The 135-page document, entitled Sold to be Soldiers: The Recruitment and Use of Child Soldiers in Burma, included interviews with former child soldiers who said they were forcibly enlisted by the army in Burma, also known as Myanmar.
Some of the respondents claimed they were approached by military recruiters at train stations, bus stations and markets, or were threatened with arrest if they refused to volunteer.
In one case, a boy told the New York-based rights group he was forcibly recruited at 11, even though he weighed only 70 pounds and was just four feet, three inches tall.
Children spent years away from their families and would be sent into combat situations, or would be asked to commit human rights abuses such as burning villages and using civilians for forced labour, said Becker, who co-authored the report.

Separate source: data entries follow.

Computed values

Q: What does r2SCAN+SOC give for the point defect V_{As} (q = 0) (site 2 of 2) in orthorhombic Ga2Al2As3Sb (space group Cmm2) (vs. pure elements, 32 atoms/cell) (remark: doubtful: it includes the strain energy of another functional's geometry)?
A: The ΔEf is 3.66 eV.

Q: What does PBEsol give for CaPtSn (space group P-62m)?
A: The average volume per atom is 21.6 Å³ per atom.

Q: What does r2SCAN give for N substituting for O (next to 2 Bi and 1 In) in InBiO4 (space group P2/c) (1 in 16)?
A: The a-axis length is 4.932 angstrom, the unit-cell parameter b is 5.923 angstrom, the c is 5.428 angstrom, the average bond length at the dopant site (3 nearest neighbors) is 2.201 angstrom and the ΔV/V (per-atom volumes) is 1.159 %.

Task: estimate the optB88-vdW result for RbO8 (space group C2/m) (remark: doubtful: the average over energy may be far from the value at the Fermi level itself, and can even change the other way).
Answer: electronic density of states near the Fermi level (within about 0.4 eV) 0.409 states/eV per atom

Task: estimate the SevenNet-0 (machine-learned potential) result for the point defect Au_{Sr} (q = 0) in tetragonal SrAuF4 (space group I4/mcm) (vs. pure elements, 24 atoms/cell).
Answer: ΔEf 9.65 eV

Task: estimate the r2SCAN result for the (101) surface of PdS (space group P42/mmc) (9.1 Å film).
Answer: specific surface energy 0.75 J m-2

Task: estimate the mBEEF result for the (11-20) hexagonal MgPt2Ga surface (space group P63/mmc) (10.6 Å thick film) (remark: doubtful: it includes the strain energy of another functional's geometry).
Answer: specific surface energy 1.34 J m-2

Q: What does SevenNet-l3i5 (machine-learned potential) give for the point defect O_{i} (q = 0) in cubic Ta3Pt (space group Pm-3n) (Ta-rich case, periodic cell with 32 atoms)?
A: The ΔEf is -1.07 eV.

Calculated properties

chromium titanium aluminium carbide (TiCr2AlC2) (P63/mmc), -2% uniaxial strain along [0001] by DFT-PBEsol → density of states N(E) averaged over approximately EF ± 0.4 eV 0.672 states/eV per atom, spin polarization ratio near the Fermi energy 17.83 %, maximum spin magnetic moment on a single atom 0.693 μ_B, strain energy per atom 3.812 meV per atom, uniaxial normal stress (compression negative) -5.995 GPa
HfAlScMgO6 (R3), on the lattice of MgAlGaHfO6 by hybrid DFT (HSE06) (remark: doubtful) → hole conductivity effective mass (directional harmonic mean) 1.198 m_0
Hf2SnO (Cc) by DFT (r2SCAN) → K0 135 GPa
Sn5CdO6, nanosheet, +0.8% biaxial strain in its plane by r²SCAN+rVV10 (remark: doubtful) → ionisation energy 5.04 eV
We ran r²SCAN on Ti2NbMoC4 in P2/m and found that its average of the 6 shortest interatomic distances from the Nb site is 2.207 Å. When Nb3MoS5Se3 in Pm is calculated with PBE+D3(BJ), the average of the 6 shortest interatomic distances from the Nb site is 2.493 Å. We ran GGA-PBE on Ti3NbO8 in P2/m and found that its average of the 6 shortest interatomic distances from the Nb site is 2.027 Å. When ZrNb5N6 in C2/m is calculated with GGA-PBE, the average of the 6 shortest interatomic distances from the Nb site is 2.233 Å. We ran GGA-PBE on Nb2TiCrN4 in P2/m and found that its average of the 6 shortest interatomic distances from the Nb site is 2.215 Å. We ran GGA-PBE on HfNb3O8 in C2/m and found that its average of the 6 shortest interatomic distances from the Nb site is 2.061 Å. When Ta3Nb2C5 in C2/m is calculated with GGA-PBE, the average of the 6 shortest interatomic distances from the Nb site is 2.247 Å. We ran rev-vdW-DF2 on W2Nb2STe7 in Cm and found that its average of the 6 shortest interatomic distances from the Nb site is 2.759 Å. When NbWTi2O8 in Cm is calculated with r²SCAN, the average of the 6 shortest interatomic distances from the Nb site is 2.051 Å.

"The government's senior generals tolerate the blatant recruitment of children and fail to punish perpetrators," she said.
Children used to offset high desertion rates
While the army faces a military staffing crisis, it seeks young bodies to fill its ranks and make up for high desertion rates, the report said. Those caught trying to escape the army reportedly face beatings.
Maung Zaw Oo, who was first recruited at 14, told Human Rights Watch he learned that the corporal who recruited him in 2004 was offered 20,000 kyat (roughly $16 Cdn), a sack of rice and a tin of cooking oil for bringing in the boy.
"The corporal sold me," he said.
In its recommendations section, Human Rights Watch said the UN Security Council should impose harsh measures against Burma for violating international laws prohibiting the use of child soldiers.
Punishment could include bans on the supply of arms, or travel and financial restrictions against leaders in the military junta.
Monks reportedly resuming protests
Human Rights Watch released the report out of concern that recent violent crackdowns against monk-led protests in the impoverished southeast Asian country could make children even more susceptible to recruitment.
Becker said there is mounting concern that the difficulty in finding willing volunteer soldiers to crush the protesters peacefully demonstrating against the ruling junta might mean the regime will look to children.
Despite reports and images of children in uniform, state-run media have maintained since September that accusations that Burma uses child soldiers are totally untrue.
Meanwhile on Wednesday, reports said more than 100 monks were back on the streets marching again in the north in the first public demonstration since the bloody crackdowns in September.